I just finished reading the 9th edition of Leigh Robinsons's super, excellent, definitive tome on being a Landlord or Landlady. I had bought and read his 3rd edition in 1981 and found that to be excellent. I have used the Rental Application form from that book hundred's if not thousands of times. That earlier edition is worn out the back is broken and the pages are dog eared. I was long over due for a new copy. There are many, many updates from the earlier version, and the book has grown from 270 pages to 494 pages! The latest edition has over 60 forms made and revised over the years by the author, a hand-on landlord himself.
This book is a tremendous value, filled to the gills and them some with useful, practical, down to earth advice from somebody who actually is a landlord. Leigh Robinson knows his stuff, there is no question about it. If you are currently a landlord/lady then you should run, or trot to your keyboard and order this book from Amazon.com. If you think you might want to become a landlord/lady then this book is recommended for you also.
One example contained in the book is having escrow accounts for the tenant's security deposits. I have personally used this for years even though not required by state law. The bank I use does not charge me anything to set up the escrow account with a separate sub-account for each tenant. Even people sharing one place have a separate individual sub-account with interest accruing to the tenant. Another example from the book is the landlord/lady's car. You can drive your Mercedes, Porsche, or BMW, just not to your rental properties. Personally I like a 1982 Cordoba, but a beat up car or pickup truck will do. The reason for this is many tenants think that all of their rent ends up in the landlord/lady's pocket. They forget about mortgage, taxes, insurance, utilities, repairs, supplies, etc.
The author recommends that no appliances be furnished. Usually for houses we don't provide any appliances except ranges, but supply refrigerators for apartments. Very rarely would we supply washer, dryer, air conditioners, etc. Leave that to the tenants, this reduces repair bills and responsibility. One owner that I talked to had a refrigerator fail and the tenant claimed that the owner was responsible for spoiled food.
Since then that landlord does not provide any tenant with a refrigerator, and therefore is not responsible if the appliance breaks or for food spoiled.

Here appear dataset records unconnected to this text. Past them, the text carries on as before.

With PET-OMAD-S (machine-learned potential), we obtain for Ta₂Ti₂CN (space group P3m1) (remark: without LO-TO splitting) a highest phonon wavenumber at q = 0 (without LO–TO splitting) of 658 cm^-1.

With SevenNet-0 (machine-learned potential), we obtain for MnIn (space group P6/mmm) (remark: without LO-TO splitting) a highest phonon wavenumber at q = 0 (without LO–TO splitting) of 242 cm^-1.

Calculations on Sc₂AlN₃ (space group C2/m) with PET-MAD-S 1.6 (machine-learned potential) (remark: without LO-TO splitting) yield a highest phonon wavenumber at q = 0 (without LO–TO splitting) of 763 cm^-1.

Calculations on Zr₃N₂ (space group R3̄m) (at p = 4.5 GPa) with HSE06 (remark: without LO-TO splitting) yield a highest phonon wavenumber at q = 0 (without LO–TO splitting) of 519 cm^-1.

With MACE-MPA-0 (machine-learned potential), we obtain for YbHgSn (space group P6₃mc) (-2% isotropic strain within the (0001) plane) (remark: without LO-TO splitting) a highest phonon wavenumber at q = 0 (without LO–TO splitting) of 143 cm^-1.

Calculations on Mo₂Sn₂PtS₁₀ (space group P3̄m1) with rVV10 (remark: without LO-TO splitting) yield a highest phonon wavenumber at q = 0 (without LO–TO splitting) of 364 cm^-1.

With CHGNet 0.3.0 (machine-learned potential), we obtain for RuIrO₄ (space group Cmmm) (remark: without LO-TO splitting) a highest phonon wavenumber at q = 0 (without LO–TO splitting) of 601 cm^-1.

Calculations on Nb₃Mo₃IrAl (space group R3) with MACE-MPA-0 (machine-learned potential) (remark: without LO-TO splitting) yield a highest phonon wavenumber at q = 0 (without LO–TO splitting) of 266 cm^-1.

Calculations on Pb₃MgGeTe₅ (space group R3m) (using the Pb₃MgSnTe₅ cell parameters) with r2SCAN (remark: without LO-TO splitting) yield a highest phonon wavenumber at q = 0 (without LO–TO splitting) of 195 cm^-1.

With PBEsol, we obtain for MgSc₂Rh (space group P4mm) (at p = 6 GPa) (remark: without LO-TO splitting) a highest phonon wavenumber at q = 0 (without LO–TO splitting) of 316 cm^-1.

With HSE06+D3, we obtain for XeF₂ (space group I4/mmm) (at p = 2 GPa) (remark: without LO-TO splitting) a highest phonon wavenumber at q = 0 (without LO–TO splitting) of 525 cm^-1.

With PBEsol, we obtain for Sc₄HfTiIn₆ (space group I4/mmm) (remark: without LO-TO splitting) a highest phonon wavenumber at q = 0 (without LO–TO splitting) of 250 cm^-1.

With HSEsol, we obtain for Sc₆YGaO₁₂ (space group R3̄) (remark: without LO-TO splitting) a highest phonon wavenumber at q = 0 (without LO–TO splitting) of 671 cm^-1.

With PET-MAD-S 1.6 (machine-learned potential), we obtain for Cu10InSn (space group C2/m) (-0.8% biaxial strain in the (010) plane) (remark: without LO-TO splitting) a highest phonon wavenumber at q = 0 (without LO–TO splitting) of 234 cm^-1.

Calculations on Nb₂BC (space group Amm2) (using the V₂BC cell parameters) with MACE-MPA-0 (machine-learned potential) (remark: without LO-TO splitting) yield a highest phonon wavenumber at q = 0 (without LO–TO splitting) of 800 cm^-1.

With HSE06, we obtain for SrLiIn₄Pd₂ (space group Immm) (remark: without LO-TO splitting) a highest phonon wavenumber at q = 0 (without LO–TO splitting) of 450 cm^-1.

Calculations on CrB₄ (space group Immm) (-1.6% uniaxial strain parallel to [100]) with HSE06 (remark: without LO-TO splitting) yield a highest phonon wavenumber at q = 0 (without LO–TO splitting) of 1018 cm^-1.

With r2SCAN, we obtain for Ga₅AlPSb₅ (space group P3m1) (remark: without LO-TO splitting) a highest phonon wavenumber at q = 0 (without LO–TO splitting) of 344 cm^-1.

Calculations on AlPO₄ (space group P2/c) with r2SCAN (remark: without LO-TO splitting) yield a highest phonon wavenumber at q = 0 (without LO–TO splitting) of 953 cm^-1.

With r2SCAN, we obtain for Pd₂CuSn (space group I4/mmm) (-3% isotropic strain within the (010) plane) (remark: without LO-TO splitting) a highest phonon wavenumber at q = 0 (without LO–TO splitting) of 198 cm^-1.

Calculations on B19 MoPt (under +1.2% shear between [010] and [001]) with HSE06 (remark: without LO-TO splitting) yield a highest phonon wavenumber at q = 0 (without LO–TO splitting) of 230 cm^-1.

With r2SCAN, we obtain for VFe₄AlSi₂ (space group R3̄m) (remark: without LO-TO splitting) a highest phonon wavenumber at q = 0 (without LO–TO splitting) of 397 cm^-1.

Calculations on SnAs₂Te₄ (space group R3̄m) with rVV10 (remark: without LO-TO splitting) yield a highest phonon wavenumber at q = 0 (without LO–TO splitting) of 172 cm^-1.

Calculations on Al₂BP₃ (space group I4̄m2) with LDA (remark: without LO-TO splitting) yield a highest phonon wavenumber at q = 0 (without LO–TO splitting) of 646 cm^-1.

With r2SCAN+D4, we obtain for SrMgO₂ (space group P3₁21) (remark: without LO-TO splitting) a highest phonon wavenumber at q = 0 (without LO–TO splitting) of 665 cm^-1.

With optB86b-vdW, we obtain for As₂Se₃ (space group P3̄m1) (+0.8% isotropic strain within the (0001) plane) (remark: without LO-TO splitting) a highest phonon wavenumber at q = 0 (without LO–TO splitting) of 245 cm^-1.

With PET-OMat-S (machine-learned potential), we obtain for SrIr₃B₂ (space group P6/mmm) (using the BaIr₃B₂ cell parameters) (remark: without LO-TO splitting) a highest phonon wavenumber at q = 0 (without LO–TO splitting) of 603 cm^-1.

With r2SCAN, we obtain for BaMnRhP2 (space group I-4m2) (remark: without LO-TO splitting) a highest phonon wavenumber at q = 0 (without LO–TO splitting) of 397 cm^-1.

Calculations on Sc₂Se₂Te (space group Immm) with r2SCAN (remark: without LO-TO splitting) yield a highest phonon wavenumber at q = 0 (without LO–TO splitting) of 255 cm^-1.

Calculations on Hf₂NbSe₆ (space group R3̄) with HSE06+D3(BJ) (remark: without LO-TO splitting) yield a highest phonon wavenumber at q = 0 (without LO–TO splitting) of 265 cm^-1.

With r2SCAN, we obtain for In₂GaAlO₆ (space group P6̄m2) (at p = 10 GPa) (remark: without LO-TO splitting) a highest phonon wavenumber at q = 0 (without LO–TO splitting) of 797 cm^-1.

In the lab, unstrained GaSe0.5S0.5 (alloy, layered hexagonal, P63/mmc) shows a highest zone-centre phonon of 340 cm⁻¹ (Raman spectroscopy). With r2SCAN+D3(BJ), we obtain for ordered GaSe₀.₅S₀.₅ (space group R3m) (+1% axial strain along [11̄00] at fixed cross-section) (remark: without LO-TO splitting) a highest phonon wavenumber at q = 0 (without LO–TO splitting) of 346 cm^-1.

The author notes that 50% of tenants have pets and discusses at length the pros and cons of renting to the pet's owner. Coin operated laundry is also discussed with the author`s recommendation being that you only provide if there are 16 people or 12 bedrooms in the building. For smaller building than that it is not feasible to provide that to tenants. Leigh Robinson's recommendation on page 273 for wording on a section 8 lease could save thousands of dollars. In my opinion this book is invaluable and worth many more times the asking price. There is no better book on "Landlording" and I think I've read most of them. Buy it, enjoy it, use it, and profit from it.